TASK TO CARRY OUT: Transcribe the material from its first line onward, ending with the line that contains "the insulator's conduction" and adding nothing beyond it.

DATASET EXTRACT:
= = = = =

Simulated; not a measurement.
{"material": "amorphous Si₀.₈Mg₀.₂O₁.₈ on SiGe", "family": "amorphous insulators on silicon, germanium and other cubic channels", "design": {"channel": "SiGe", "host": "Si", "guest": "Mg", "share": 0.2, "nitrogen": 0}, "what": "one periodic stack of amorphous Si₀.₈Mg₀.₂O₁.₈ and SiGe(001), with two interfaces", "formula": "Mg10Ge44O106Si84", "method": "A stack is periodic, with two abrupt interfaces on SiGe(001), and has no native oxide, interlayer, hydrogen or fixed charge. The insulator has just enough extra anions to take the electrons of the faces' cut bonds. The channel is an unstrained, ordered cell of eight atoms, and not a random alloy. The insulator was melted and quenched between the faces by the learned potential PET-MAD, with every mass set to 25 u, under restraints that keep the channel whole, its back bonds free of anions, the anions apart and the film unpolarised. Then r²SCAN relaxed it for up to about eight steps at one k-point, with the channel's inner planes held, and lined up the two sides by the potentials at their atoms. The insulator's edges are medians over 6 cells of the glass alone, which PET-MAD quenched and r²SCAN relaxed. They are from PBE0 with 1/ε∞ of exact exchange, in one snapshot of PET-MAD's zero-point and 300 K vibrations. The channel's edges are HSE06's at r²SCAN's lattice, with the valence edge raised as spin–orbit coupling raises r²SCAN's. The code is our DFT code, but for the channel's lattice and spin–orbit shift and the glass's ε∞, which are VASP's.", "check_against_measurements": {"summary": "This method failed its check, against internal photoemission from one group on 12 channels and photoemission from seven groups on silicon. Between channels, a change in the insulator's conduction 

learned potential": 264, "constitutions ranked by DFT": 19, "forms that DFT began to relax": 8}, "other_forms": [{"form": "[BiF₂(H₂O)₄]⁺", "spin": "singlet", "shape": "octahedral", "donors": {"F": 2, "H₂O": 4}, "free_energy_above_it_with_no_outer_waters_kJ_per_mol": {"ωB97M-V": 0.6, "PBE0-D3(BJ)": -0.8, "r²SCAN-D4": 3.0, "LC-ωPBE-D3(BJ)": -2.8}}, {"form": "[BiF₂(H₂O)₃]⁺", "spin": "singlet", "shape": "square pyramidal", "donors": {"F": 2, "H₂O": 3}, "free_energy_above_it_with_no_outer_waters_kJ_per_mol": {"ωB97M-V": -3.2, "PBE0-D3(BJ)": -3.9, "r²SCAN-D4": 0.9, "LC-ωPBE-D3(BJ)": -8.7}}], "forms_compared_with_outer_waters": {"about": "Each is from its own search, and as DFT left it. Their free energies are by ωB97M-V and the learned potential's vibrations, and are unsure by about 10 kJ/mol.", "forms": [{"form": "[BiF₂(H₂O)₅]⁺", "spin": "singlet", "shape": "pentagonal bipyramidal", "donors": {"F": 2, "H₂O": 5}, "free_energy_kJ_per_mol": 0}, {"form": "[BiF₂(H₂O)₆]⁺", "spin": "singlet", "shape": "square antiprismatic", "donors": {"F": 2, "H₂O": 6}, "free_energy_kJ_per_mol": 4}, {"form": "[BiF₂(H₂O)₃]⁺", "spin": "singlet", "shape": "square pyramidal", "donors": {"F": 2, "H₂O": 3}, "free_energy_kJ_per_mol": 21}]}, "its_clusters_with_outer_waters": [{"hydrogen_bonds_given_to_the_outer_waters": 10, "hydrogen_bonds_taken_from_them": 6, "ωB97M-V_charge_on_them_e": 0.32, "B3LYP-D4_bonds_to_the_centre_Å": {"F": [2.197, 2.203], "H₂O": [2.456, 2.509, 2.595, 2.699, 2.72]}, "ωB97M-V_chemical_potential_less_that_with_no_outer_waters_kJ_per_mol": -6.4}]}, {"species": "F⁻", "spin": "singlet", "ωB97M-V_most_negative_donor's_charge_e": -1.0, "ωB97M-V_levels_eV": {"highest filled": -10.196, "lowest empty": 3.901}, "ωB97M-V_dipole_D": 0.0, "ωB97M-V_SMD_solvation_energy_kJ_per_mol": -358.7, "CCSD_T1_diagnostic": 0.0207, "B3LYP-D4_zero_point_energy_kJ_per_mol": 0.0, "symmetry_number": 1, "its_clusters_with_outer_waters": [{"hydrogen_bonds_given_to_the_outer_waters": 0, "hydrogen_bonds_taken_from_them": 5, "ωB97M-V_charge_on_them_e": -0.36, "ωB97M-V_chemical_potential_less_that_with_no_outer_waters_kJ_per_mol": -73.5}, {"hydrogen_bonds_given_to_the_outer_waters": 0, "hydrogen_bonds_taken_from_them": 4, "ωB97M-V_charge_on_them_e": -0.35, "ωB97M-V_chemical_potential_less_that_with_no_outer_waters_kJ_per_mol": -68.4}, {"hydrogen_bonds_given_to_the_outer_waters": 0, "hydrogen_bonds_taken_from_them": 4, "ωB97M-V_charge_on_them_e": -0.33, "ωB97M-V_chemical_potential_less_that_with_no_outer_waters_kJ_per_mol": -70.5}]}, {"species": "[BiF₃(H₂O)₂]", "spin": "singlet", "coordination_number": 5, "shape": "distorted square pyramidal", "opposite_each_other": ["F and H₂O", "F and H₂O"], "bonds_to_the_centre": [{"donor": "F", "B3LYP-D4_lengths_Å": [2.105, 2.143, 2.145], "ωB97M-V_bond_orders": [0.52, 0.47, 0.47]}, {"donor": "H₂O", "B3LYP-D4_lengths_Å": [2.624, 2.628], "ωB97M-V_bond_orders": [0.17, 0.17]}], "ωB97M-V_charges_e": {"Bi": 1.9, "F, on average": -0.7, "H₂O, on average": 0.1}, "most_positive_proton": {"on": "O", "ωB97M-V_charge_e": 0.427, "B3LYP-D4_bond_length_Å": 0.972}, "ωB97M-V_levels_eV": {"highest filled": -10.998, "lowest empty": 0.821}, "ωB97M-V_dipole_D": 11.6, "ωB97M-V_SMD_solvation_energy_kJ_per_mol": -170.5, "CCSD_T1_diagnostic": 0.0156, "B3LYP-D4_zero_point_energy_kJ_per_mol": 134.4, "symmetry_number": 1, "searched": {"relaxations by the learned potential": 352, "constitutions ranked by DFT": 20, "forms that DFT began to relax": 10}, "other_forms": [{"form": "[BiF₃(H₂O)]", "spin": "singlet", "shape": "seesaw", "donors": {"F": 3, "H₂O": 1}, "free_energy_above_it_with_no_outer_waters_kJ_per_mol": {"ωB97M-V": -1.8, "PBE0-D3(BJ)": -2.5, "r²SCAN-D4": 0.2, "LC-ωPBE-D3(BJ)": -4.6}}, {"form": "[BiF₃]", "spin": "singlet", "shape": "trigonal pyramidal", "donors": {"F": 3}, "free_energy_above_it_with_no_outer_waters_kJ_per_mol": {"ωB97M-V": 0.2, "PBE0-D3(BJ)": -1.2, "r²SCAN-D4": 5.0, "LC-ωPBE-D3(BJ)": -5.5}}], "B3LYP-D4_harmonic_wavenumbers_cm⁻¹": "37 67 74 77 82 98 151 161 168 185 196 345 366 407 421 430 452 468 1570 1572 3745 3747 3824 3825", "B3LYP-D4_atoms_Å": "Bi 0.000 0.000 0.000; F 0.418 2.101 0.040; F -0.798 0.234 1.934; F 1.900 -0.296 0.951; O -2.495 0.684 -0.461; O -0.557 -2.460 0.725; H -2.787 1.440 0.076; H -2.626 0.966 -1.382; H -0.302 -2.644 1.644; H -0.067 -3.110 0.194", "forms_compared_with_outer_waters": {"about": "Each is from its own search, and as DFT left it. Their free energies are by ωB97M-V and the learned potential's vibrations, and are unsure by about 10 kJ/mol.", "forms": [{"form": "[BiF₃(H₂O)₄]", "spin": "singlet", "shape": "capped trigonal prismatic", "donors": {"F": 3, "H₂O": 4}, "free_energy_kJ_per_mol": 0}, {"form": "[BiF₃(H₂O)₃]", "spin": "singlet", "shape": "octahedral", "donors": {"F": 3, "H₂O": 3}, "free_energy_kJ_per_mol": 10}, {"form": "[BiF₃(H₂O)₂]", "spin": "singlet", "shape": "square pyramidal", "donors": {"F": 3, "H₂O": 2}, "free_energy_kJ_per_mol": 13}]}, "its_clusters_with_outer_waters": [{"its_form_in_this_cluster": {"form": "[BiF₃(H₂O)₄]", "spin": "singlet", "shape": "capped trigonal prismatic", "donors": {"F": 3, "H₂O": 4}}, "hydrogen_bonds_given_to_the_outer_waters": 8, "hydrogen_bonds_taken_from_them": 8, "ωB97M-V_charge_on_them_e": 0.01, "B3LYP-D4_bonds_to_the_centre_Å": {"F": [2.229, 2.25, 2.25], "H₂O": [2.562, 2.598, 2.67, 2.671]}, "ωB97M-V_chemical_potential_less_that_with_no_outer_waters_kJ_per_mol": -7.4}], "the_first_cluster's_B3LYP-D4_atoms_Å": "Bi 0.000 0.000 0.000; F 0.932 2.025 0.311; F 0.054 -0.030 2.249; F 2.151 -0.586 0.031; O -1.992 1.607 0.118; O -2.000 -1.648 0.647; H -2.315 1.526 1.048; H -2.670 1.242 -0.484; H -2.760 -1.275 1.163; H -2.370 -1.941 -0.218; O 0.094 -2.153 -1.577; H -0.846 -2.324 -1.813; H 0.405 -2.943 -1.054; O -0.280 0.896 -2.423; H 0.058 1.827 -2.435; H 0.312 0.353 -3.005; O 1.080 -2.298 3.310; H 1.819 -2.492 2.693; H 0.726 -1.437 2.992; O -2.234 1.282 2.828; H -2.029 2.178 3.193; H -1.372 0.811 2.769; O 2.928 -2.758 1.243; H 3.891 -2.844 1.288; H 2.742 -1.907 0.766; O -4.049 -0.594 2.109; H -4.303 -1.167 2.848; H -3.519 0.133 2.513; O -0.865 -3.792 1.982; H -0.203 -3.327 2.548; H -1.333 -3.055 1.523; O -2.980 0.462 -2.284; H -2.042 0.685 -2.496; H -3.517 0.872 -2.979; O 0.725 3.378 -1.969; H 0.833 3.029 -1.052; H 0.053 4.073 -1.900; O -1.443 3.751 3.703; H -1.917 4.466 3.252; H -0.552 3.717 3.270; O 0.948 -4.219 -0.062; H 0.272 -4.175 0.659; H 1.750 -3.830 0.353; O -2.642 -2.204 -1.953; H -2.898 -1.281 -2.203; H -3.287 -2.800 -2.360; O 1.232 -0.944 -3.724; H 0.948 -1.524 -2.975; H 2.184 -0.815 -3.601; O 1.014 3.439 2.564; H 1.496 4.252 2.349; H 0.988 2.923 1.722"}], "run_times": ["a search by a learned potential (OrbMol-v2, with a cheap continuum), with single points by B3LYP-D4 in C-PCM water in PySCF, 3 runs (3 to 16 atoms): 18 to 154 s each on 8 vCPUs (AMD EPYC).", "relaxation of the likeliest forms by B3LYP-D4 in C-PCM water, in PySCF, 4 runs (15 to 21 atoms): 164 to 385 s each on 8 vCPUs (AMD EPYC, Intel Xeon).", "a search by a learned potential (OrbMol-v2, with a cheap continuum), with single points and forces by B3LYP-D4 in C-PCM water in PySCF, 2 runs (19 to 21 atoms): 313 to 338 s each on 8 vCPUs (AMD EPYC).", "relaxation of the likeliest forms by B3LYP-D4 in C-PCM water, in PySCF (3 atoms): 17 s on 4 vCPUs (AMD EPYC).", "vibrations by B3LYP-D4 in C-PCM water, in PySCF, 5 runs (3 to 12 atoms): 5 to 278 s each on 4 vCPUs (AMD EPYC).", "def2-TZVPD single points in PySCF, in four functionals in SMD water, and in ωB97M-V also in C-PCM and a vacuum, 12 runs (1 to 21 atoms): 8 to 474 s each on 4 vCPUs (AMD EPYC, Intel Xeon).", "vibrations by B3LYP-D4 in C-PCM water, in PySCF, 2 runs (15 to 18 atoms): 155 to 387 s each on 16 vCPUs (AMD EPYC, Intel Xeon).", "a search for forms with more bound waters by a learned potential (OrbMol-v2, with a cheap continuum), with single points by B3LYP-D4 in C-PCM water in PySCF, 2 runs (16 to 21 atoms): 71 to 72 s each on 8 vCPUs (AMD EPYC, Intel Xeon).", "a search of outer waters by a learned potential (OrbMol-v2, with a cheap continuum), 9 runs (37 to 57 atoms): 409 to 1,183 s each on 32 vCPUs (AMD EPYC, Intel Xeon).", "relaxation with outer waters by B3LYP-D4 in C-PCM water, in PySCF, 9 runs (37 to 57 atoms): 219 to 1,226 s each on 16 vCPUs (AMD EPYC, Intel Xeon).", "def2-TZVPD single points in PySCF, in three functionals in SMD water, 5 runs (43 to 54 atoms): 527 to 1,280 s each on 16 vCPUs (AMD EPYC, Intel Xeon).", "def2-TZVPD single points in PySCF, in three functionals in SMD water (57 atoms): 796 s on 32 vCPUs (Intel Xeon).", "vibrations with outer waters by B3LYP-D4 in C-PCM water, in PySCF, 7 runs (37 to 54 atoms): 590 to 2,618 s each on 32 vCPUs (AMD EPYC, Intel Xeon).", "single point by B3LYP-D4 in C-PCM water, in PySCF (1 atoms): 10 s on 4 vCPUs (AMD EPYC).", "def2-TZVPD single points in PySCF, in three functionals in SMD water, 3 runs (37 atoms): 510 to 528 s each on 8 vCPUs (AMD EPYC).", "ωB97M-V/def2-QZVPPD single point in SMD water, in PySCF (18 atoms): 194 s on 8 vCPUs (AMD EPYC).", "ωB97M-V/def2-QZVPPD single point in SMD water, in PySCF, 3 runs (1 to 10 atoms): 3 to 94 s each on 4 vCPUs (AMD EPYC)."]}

= = = = =

TASK RESULT:
Simulated; not a measurement.
{"material": "amorphous Si₀.₈Mg₀.₂O₁.₈ on SiGe", "family": "amorphous insulators on silicon, germanium and other cubic channels", "design": {"channel": "SiGe", "host": "Si", "guest": "Mg", "share": 0.2, "nitrogen": 0}, "what": "one periodic stack of amorphous Si₀.₈Mg₀.₂O₁.₈ and SiGe(001), with two interfaces", "formula": "Mg10Ge44O106Si84", "method": "A stack is periodic, with two abrupt interfaces on SiGe(001), and has no native oxide, interlayer, hydrogen or fixed charge. The insulator has just enough extra anions to take the electrons of the faces' cut bonds. The channel is an unstrained, ordered cell of eight atoms, and not a random alloy. The insulator was melted and quenched between the faces by the learned potential PET-MAD, with every mass set to 25 u, under restraints that keep the channel whole, its back bonds free of anions, the anions apart and the film unpolarised. Then r²SCAN relaxed it for up to about eight steps at one k-point, with the channel's inner planes held, and lined up the two sides by the potentials at their atoms. The insulator's edges are medians over 6 cells of the glass alone, which PET-MAD quenched and r²SCAN relaxed. They are from PBE0 with 1/ε∞ of exact exchange, in one snapshot of PET-MAD's zero-point and 300 K vibrations. The channel's edges are HSE06's at r²SCAN's lattice, with the valence edge raised as spin–orbit coupling raises r²SCAN's. The code is our DFT code, but for the channel's lattice and spin–orbit shift and the glass's ε∞, which are VASP's.", "check_against_measurements": {"summary": "This method failed its check, against internal photoemission from one group on 12 channels and photoemission from seven groups on silicon. Between channels, a change in the insulator's conduction 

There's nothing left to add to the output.